POP Montréal International Music Festival is a five day festival that takes place every September here in Montréal. Most events are planned around the Mile End neighbourhood and include spinoffs such as Art POP, Film POP, Kids POP, and Puces POP. More than 600 artists partake in this cultural festival which focuses on indie musicians including both international artists and the many amazing bands based here in Québec. This year brought the likes of L.A.-based Local Natives, electronic veteran DJ Vadim, R&B producer and singer The-Dream, and Montréal’s own Majical Cloudz.
Our focus for our POP Montréal weekend was to first see the arts and crafts at Puces POP, then hang around the neighbourhood and drop in any of the events taking place as part of the festival. We got to Puces POP in the afternoon and it was already jammed packed! Over 70 artists, crafters and other small business owners partook in this event by setting up stalls with their offerings including handmade soaps, jewellery, bags and clothing, and even terrariums (terrariums are so hilariously trendy these days, no?).
Cara Carmina’s iPhone accessories featuring Frida Kahlo
I especially loved the array of prints, mostly silkscreen prints, available for sale. The talent was amazing and the art works were sold at unbelievable rock-bottom prices. My friend picked up three prints by Jack Dylan whose works exhibited were in the style of The New Yorker magazine covers. Dylan’s works, like vendors, were priced at such low prices I actually felt a bit worried about these artists. I know, as a former artist myself, how much time and money goes into producing each piece of art work though I recognize that with prints, because of the mass production process, is less time consuming to produce. Yet I also understood that for such a popular and successful venue such as Puces POP the exposure these artists receive is very valuable and the competition to sell the works alongside other very skilled artists is high.
While I wasn’t in the market for buying anything that day, I did talk with many of the vendors and artists and it made me think about how Montréal is such a magnet for the creative class. Many of the artists were relatively new citizens of the city; it was common for me to hear, “Oh, I moved here three years ago” or “I’m actually from Toronto but I moved here recently.” There is a reason that UNESCO designated Montréal as one of the world’s City of Design, the only one in Canada. Artists flock to Montréal for many reasons, but the ones I will highlight is that there is already a strong community of artists here in the city, that the arts receive a lot of government support (think of all the festivals we have here in the summer!), and it is very cheap to live here despite it being the second largest city in Canada. Additionally, the politics here is much more left-leaning — I know, I know, for those in the U.S. I’m sure you’re thinking now that this province is a socialist state — even in comparison to the rest of the country which, traditionally, abides well with artist types. So if you are a Canadian, or even American, artist many think — I’m going to move to Montréal. I can work as an artist without plunging into poverty, unlike places like Toronto which is very culturally diverse but extremely expensive to live in. Think of all the many Canadian musicians that found international fame. Where do they reside? Montréal. Arcade Fire, Stars, Grimes (before she went back to British Columbia), Godspeed You! Black Emperor, and Chromeo, just to name a few.

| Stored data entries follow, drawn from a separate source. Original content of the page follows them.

Simulation summary

[vdW-DF3-opt1] Ga₆PdRu₅ (No. 71) (remark: doubtful: it includes the strain energy of another functional's geometry): heat of formation = -0.35 eV atom⁻¹
[HSE06] AlCu₅Pt₆(010) (No. 65), slab thickness = 17.6 Å: electron work function = 5.07 eV
[r2SCAN+rVV10] CoPdSb₂(10-10) (No. 164), slab thickness = 10.3 Å: electron work function = 4.75 eV
[LDA] C₈Hf₃NbTa₄ (No. 8), O_C defect (site 2 of 8), substitution level 1/24: electronic density of states near the Fermi level (within about 0.4 eV) = 0.275 states/eV per atom
[r2SCAN] As₃Ga₂In₄Sb₃ (No. 1), neutral In_As defect (site 3 of 3), pure-element reservoirs, 36-atom supercell (remark: doubtful): energy of formation = 2.06 eV
[r2SCAN] CuScSe₂(001) (No. 12), slab thickness = 11.7 Å: ionization potential = 4.83 eV
[AK13] AlO₃Sc perovskite, Fe_Al defect, substitution level 1/8: total magnetic moment per cell = 5 Bohr magnetons, maximum spin magnetic moment on a single atom = 4.101 Bohr magnetons
[r2SCAN] chalcopyrite ZnSnAs2 (I-42d): mean atomic volume = 25.3 A^3/atom [experiment: volume 25.04 Å³/atom (diffraction)]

%. Within DFT (r2SCAN), Ru (No. 194) (under (0001)[1-100] shear, all other stress components relaxed) is found to have a distance between the Ru-Ru neighbours that the load stretches most (at 14% shear strain) of 2.940 Å and a distance between the Ru-Ru neighbours that the load stretches most (at 17.5% shear strain) of 3.120 Å. the gas-phase reaction Ni(dmap)2 + H2 → NiH(dmap) + Hdmap (dmap: 1-dimethylamino-2-propoxo) was studied in transition-state theory on r²SCAN-D4//PBE0-D3(BJ) (remark: not checked against measurements; the saddle lies below the separated products; a ground state's spin is unsure; the products need a change of spin; oxidative addition wasn't searched), where its log10 of the rate per molecule in s⁻¹ under 100 Pa of the co-reactant (200 °C) equals -9.1, its log10 of the rate per molecule in s⁻¹ under 100 Pa of the co-reactant (300 °C) equals -6.8 and its log10 of the rate per molecule in s⁻¹ under 100 Pa of the co-reactant (400 °C) equals -5.2. The reaction B2H6(g) → BH3* + BH3(g) (dissociative adsorption) at the two atoms of one dimer (bare Si and bare Si) on Si(001) 2×1 surface, H-terminated away from the reaction site, with one Ga atom immediately beneath the site (2.36 nm² supercell) was studied in RPBE//r²SCAN+rVV10 (remark: r2SCAN+rVV10 missed its lab check on barriers; a lower path may exist; no saddle was found), where its activation barrier (from the adsorbed state) equals 1.09 eV and its overall barrier (largest rise from any state to a later one, desorption included) equals 1.29 eV. A Si atom (bonded to 1 H at 1.50 Å, 1 O at 1.75 Å and 3 Si at 2.35 to 2.54 Å; bonded to the added H; 0.4 Å into the Si from the interface) at interstitial H (charge -1; 0.6 Å into the amorphous SiO2 from the interface) in a stack of SiO2 on (111) silicon was studied in PBEsol ΔSCF on HSE06 geometries (remark: atoms' shifts narrowly missed their lab check; one small model of the interface; the frozen core made Si's shifts 12% too large in test molecules), where its core-level Si 2p binding-energy shift (relative to the same atom without the defect) equals -0.82 eV, its initial-state part of the Si 2p shift (relative to the same atom without the defect) equals -0.83 eV and its final-state (screening) part of the Si 2p shift (relative to the same atom without the defect) equals 0.01 eV. the gas-phase reaction ZnCl(StBu) → ZnCl + StBu was studied in PBE0-D3(BJ), where its Zn-S distance to the leaving ligand in the reactant equals 2.132 Å, its total Wiberg-Mayer bond order to the leaving ligand equals 0.64, its relaxed force constant of the bond that breaks equals 226 N/m, its Bader charge on the leaving ligand in the reactant equals -0.37 e and its electronic dissociation energy to unrelaxed fragments equals 332 kJ/mol. Within scalar-relativistic PBE0, an isolated neutral Nb–Sb atom pair (most stable electronic state found, E = 0 for the dissociated atoms) (remark: not checked against measurements) is found to have an interaction energy (0.8 Å apart) of 602.3 eV, an interaction energy (0.9 Å apart) of 374.7 eV, an interaction energy (1 Å apart) of 243.5 eV, an interaction energy (1.1 Å apart) of 162.5 eV, an interaction energy (1.2 Å apart) of 109.6 eV and an interaction energy (1.3 Å apart) of 74.08 eV. Within DD-r²SCAN, Cu on Hf's site in HfZrO4 (Pc) (net spin 1 μB at charge -2 and 0 μB at charge -3) (remark: such values missed their lab check) is found to have a relaxation energy (charge -2, from the geometry of charge -3) of 1.37 eV, a Huang Rhys factor (charge -2, from the geometry of charge -3) of 43, an effective phonon energy (charge -2, along the -2/-3 configuration coordinate) of 27 meV, a relaxation energy (charge -3, from the geometry of charge -2) of 1.06 eV, a Huang Rhys factor (charge -3, from the geometry of charge -2) of 41 and an effective phonon energy (charge -3, along the -2/-3 configuration coordinate) of 21 meV. Si-site Cu in 4H-CSi (4H polytype, charge state -1, S = 1, at the hexagonal Si site, approximately C_3v symmetry) was studied in hybrid DFT (HSE06) (remark: not fully relaxed), where its net spin on all the C atoms equals 1.29 electrons, its net spin on all the Cu atoms equals 0.59 electrons and its net spin on all the Si atoms equals 0.12 electrons. Co in an interstitial position in Nb (No. 229) was studied in RPBE on r²SCAN geometries (remark: not checked against measurements), where its solution energy (against bulk Co) equals 1.97 eV. Within DFT (r2SCAN), a 180° domain wall on the (100) plane of Pca2_1 Hf0.5Zr0.5O2 (with the tetragonal pattern reversed and the polar layers shifted by half a cell, cations ordered in planes that alternate along c) (remark: not checked against measurements) is found to have a change in polarization across the wall (with oxygen staying in its cation tetrahedron) of 103.7 μC/cm².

Prints by Raymond Biesinger Illustration Inc.
Before the end of the day, we dropped in for a free live performance by the Montréal band, Fragile Feet. POP Montréal hosts various free concerts in addition to larger, ticketed events during the festival and many of these free performances take place in unconventional venues such as independent retail shops. Fragile Feet performed in the cool fashion shop, Empire Exchange, on Bernard along with two other artists, Norvaiza and Kieran Blake. We only caught Fragile Feet, whom were the last performers for the event, but I really loved the electrofolk sounds of the duo and Jessica Slipp’s jazzy vocals. The band were definitely up my alley and I definitely will be looking out for their music.
I do plan on dropping by Puces POP again next year, and especially in the future when I am ready to move into a bigger home with bare walls to fill. If you live in or near Montréal, or will be in the city during September I highly recommend that you attend Puces POP and attend other POP Montréal events. Can’t wait for next year’s edition of POP Montréal.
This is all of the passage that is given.